**Text provided**.
((
Definition 1: Replicator dynamic of a single population = The agents within a population all play pure strategies, with the only difference between agents being which pure strategy they choose. After every time update, the agents reproduce according to their fitness or total payoff. The frequency of agents playing each pure strategy is analyzed to determine if these frequencies converge to fixed value as time approaches infinity.
Definition 2: Evolutionarily stable strategy (ESS) = An evolutionarily stable strategy is a mixed strategy that is resistant to invasion by new strategies. A strategy is an ESS if the payoff of just the ESS strategy is higher than the payoff of the ESS strategy and some new invader strategy. If all members of a population are playing an evolutionarily stable strategy (ESS), then another strategy could not successfully invade the population.

Snowdrift game

In the Snowdrift game, two agents work to obtain a common benefit (b) at some shared cost (c) to the cooperating agents.
))
**Work required**.
List each abbreviation or symbol that appears in parentheses in the text on evolutionarily stable strategies and the Snowdrift game, and give what each one stands for. Include each only once.

**Material provided**.
((
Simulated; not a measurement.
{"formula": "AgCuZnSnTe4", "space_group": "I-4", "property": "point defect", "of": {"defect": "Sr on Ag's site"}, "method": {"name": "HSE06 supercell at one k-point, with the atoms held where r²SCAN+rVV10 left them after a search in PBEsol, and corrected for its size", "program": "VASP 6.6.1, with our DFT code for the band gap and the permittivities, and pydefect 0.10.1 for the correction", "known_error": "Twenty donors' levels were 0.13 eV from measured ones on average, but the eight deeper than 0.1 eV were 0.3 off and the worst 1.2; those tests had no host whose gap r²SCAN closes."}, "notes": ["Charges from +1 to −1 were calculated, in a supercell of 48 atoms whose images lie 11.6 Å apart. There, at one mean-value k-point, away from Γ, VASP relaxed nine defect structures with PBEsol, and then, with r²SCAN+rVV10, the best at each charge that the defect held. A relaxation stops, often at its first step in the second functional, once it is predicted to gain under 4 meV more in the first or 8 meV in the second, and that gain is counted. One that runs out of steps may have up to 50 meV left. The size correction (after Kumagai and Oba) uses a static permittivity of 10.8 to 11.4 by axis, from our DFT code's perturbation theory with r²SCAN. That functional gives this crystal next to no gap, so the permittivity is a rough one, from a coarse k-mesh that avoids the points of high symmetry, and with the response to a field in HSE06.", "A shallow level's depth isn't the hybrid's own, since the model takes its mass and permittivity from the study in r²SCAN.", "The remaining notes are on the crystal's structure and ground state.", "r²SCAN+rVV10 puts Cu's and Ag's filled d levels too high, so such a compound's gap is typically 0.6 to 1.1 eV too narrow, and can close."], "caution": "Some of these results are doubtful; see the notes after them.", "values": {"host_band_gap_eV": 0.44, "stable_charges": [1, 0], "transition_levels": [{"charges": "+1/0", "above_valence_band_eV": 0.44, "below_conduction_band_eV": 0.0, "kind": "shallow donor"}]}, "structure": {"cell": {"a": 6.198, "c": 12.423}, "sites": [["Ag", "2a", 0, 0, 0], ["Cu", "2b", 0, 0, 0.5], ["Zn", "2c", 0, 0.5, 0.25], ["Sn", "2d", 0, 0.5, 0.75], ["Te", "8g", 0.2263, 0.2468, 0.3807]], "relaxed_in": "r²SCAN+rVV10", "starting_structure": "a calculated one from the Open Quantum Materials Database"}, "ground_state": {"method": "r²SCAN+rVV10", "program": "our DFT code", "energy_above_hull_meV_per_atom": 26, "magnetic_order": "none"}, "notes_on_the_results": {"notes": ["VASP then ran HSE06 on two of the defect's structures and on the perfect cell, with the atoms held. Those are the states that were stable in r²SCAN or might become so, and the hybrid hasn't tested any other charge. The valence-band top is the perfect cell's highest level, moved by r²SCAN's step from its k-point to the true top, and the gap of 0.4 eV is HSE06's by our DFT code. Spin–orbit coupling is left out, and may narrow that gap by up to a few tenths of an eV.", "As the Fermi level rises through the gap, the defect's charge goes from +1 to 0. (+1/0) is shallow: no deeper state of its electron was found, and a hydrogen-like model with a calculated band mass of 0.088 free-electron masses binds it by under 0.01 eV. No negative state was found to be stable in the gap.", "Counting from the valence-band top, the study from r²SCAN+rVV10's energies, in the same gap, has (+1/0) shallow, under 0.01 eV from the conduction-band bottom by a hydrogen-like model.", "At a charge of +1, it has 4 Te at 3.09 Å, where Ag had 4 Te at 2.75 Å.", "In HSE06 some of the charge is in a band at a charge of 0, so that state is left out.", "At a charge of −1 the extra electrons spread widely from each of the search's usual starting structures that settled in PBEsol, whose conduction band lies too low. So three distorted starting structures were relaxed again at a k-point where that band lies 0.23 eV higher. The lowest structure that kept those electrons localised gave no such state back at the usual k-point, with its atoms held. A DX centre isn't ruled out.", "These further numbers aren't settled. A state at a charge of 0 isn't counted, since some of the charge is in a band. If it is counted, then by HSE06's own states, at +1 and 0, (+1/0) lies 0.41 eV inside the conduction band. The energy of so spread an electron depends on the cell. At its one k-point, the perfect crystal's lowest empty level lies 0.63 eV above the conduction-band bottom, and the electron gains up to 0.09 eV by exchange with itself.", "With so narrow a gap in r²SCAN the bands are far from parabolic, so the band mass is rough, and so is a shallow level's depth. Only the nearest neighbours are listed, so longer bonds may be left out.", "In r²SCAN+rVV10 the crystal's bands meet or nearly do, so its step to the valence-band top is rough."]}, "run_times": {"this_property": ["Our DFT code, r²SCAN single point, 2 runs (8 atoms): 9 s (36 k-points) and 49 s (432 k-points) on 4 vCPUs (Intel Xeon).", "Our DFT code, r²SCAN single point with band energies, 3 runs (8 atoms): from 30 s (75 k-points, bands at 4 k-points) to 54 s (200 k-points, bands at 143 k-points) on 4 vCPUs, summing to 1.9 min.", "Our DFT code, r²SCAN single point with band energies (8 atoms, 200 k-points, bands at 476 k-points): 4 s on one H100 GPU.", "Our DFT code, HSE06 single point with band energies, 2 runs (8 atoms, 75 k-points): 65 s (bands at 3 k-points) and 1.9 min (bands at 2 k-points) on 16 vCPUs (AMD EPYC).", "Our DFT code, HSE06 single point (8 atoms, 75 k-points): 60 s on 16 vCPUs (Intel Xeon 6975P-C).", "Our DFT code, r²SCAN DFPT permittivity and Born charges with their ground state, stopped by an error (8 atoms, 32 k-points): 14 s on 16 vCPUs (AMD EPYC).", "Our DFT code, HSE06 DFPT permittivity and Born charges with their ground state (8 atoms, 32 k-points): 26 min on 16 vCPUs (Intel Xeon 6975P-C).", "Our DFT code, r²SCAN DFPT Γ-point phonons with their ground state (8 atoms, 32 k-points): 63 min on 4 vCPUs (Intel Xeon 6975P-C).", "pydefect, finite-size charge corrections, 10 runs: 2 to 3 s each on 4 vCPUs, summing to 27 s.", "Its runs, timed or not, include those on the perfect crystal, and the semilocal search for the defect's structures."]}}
))
((
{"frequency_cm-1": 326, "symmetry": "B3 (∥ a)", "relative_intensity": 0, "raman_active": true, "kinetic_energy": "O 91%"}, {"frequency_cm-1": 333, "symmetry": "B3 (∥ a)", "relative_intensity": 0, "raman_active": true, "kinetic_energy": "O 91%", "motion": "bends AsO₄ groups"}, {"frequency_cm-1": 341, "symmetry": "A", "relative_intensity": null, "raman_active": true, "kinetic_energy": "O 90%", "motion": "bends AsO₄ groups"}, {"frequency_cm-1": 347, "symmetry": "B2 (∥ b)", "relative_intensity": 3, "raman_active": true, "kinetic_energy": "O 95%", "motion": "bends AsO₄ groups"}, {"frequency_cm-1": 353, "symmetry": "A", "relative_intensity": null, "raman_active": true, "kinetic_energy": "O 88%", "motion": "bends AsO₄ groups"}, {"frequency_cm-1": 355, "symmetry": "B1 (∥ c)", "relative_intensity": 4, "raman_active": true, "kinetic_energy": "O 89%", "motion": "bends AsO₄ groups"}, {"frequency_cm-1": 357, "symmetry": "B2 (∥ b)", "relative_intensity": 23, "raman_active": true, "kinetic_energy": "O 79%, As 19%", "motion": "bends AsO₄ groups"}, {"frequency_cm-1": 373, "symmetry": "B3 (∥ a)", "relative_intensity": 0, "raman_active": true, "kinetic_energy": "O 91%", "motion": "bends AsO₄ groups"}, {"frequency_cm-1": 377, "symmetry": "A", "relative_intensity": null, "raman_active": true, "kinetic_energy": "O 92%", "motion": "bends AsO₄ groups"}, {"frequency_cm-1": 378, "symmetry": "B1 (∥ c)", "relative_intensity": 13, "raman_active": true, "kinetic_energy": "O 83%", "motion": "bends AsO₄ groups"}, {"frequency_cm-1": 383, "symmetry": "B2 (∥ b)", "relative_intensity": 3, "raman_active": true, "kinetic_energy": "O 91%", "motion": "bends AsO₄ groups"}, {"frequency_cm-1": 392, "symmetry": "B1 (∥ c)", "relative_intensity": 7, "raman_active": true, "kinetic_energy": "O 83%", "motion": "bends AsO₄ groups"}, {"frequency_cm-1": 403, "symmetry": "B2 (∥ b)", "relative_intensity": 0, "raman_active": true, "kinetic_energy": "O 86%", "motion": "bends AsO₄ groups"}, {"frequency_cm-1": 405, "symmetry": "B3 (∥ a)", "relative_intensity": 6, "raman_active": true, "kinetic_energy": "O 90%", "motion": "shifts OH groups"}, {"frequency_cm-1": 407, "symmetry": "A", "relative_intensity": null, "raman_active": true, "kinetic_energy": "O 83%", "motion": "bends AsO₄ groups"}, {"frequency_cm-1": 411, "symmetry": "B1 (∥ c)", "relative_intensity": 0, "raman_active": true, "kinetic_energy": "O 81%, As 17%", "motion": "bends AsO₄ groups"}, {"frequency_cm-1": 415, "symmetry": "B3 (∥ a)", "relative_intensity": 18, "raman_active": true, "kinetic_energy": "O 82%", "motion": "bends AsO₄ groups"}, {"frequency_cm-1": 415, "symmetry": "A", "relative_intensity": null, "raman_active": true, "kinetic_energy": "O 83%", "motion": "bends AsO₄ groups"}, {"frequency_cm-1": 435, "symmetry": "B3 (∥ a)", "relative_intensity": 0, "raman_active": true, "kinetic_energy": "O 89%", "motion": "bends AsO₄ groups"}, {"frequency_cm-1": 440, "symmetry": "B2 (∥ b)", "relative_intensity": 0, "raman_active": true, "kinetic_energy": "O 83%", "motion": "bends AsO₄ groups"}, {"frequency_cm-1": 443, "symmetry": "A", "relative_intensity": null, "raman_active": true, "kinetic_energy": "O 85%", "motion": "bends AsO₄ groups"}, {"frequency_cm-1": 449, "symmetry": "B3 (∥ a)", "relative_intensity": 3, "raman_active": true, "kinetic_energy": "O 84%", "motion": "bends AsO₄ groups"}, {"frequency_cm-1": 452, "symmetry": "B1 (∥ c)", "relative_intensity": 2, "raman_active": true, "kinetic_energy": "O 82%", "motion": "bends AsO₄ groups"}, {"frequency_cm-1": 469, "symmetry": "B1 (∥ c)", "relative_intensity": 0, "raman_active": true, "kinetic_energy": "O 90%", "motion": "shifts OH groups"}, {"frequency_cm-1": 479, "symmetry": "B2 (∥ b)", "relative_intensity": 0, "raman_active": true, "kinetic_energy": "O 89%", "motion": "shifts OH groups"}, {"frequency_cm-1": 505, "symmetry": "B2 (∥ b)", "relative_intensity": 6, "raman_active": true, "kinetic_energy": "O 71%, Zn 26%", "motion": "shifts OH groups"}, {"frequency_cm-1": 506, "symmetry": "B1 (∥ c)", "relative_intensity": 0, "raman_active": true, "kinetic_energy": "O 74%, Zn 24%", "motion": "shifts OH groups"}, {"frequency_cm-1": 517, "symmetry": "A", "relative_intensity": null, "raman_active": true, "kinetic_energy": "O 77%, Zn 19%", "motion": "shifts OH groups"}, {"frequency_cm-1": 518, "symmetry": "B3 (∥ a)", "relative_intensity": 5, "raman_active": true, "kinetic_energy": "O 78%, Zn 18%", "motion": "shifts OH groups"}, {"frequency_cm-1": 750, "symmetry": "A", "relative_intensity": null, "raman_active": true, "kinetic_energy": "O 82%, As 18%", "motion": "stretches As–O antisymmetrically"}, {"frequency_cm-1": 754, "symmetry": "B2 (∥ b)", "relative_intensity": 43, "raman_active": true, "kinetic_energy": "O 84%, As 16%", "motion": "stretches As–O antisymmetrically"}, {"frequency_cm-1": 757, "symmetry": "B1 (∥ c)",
))
**Response to the exercise**.
- ESS stands for evolutionarily stable strategy.
- b stands for the common benefit.
- c stands for the shared cost.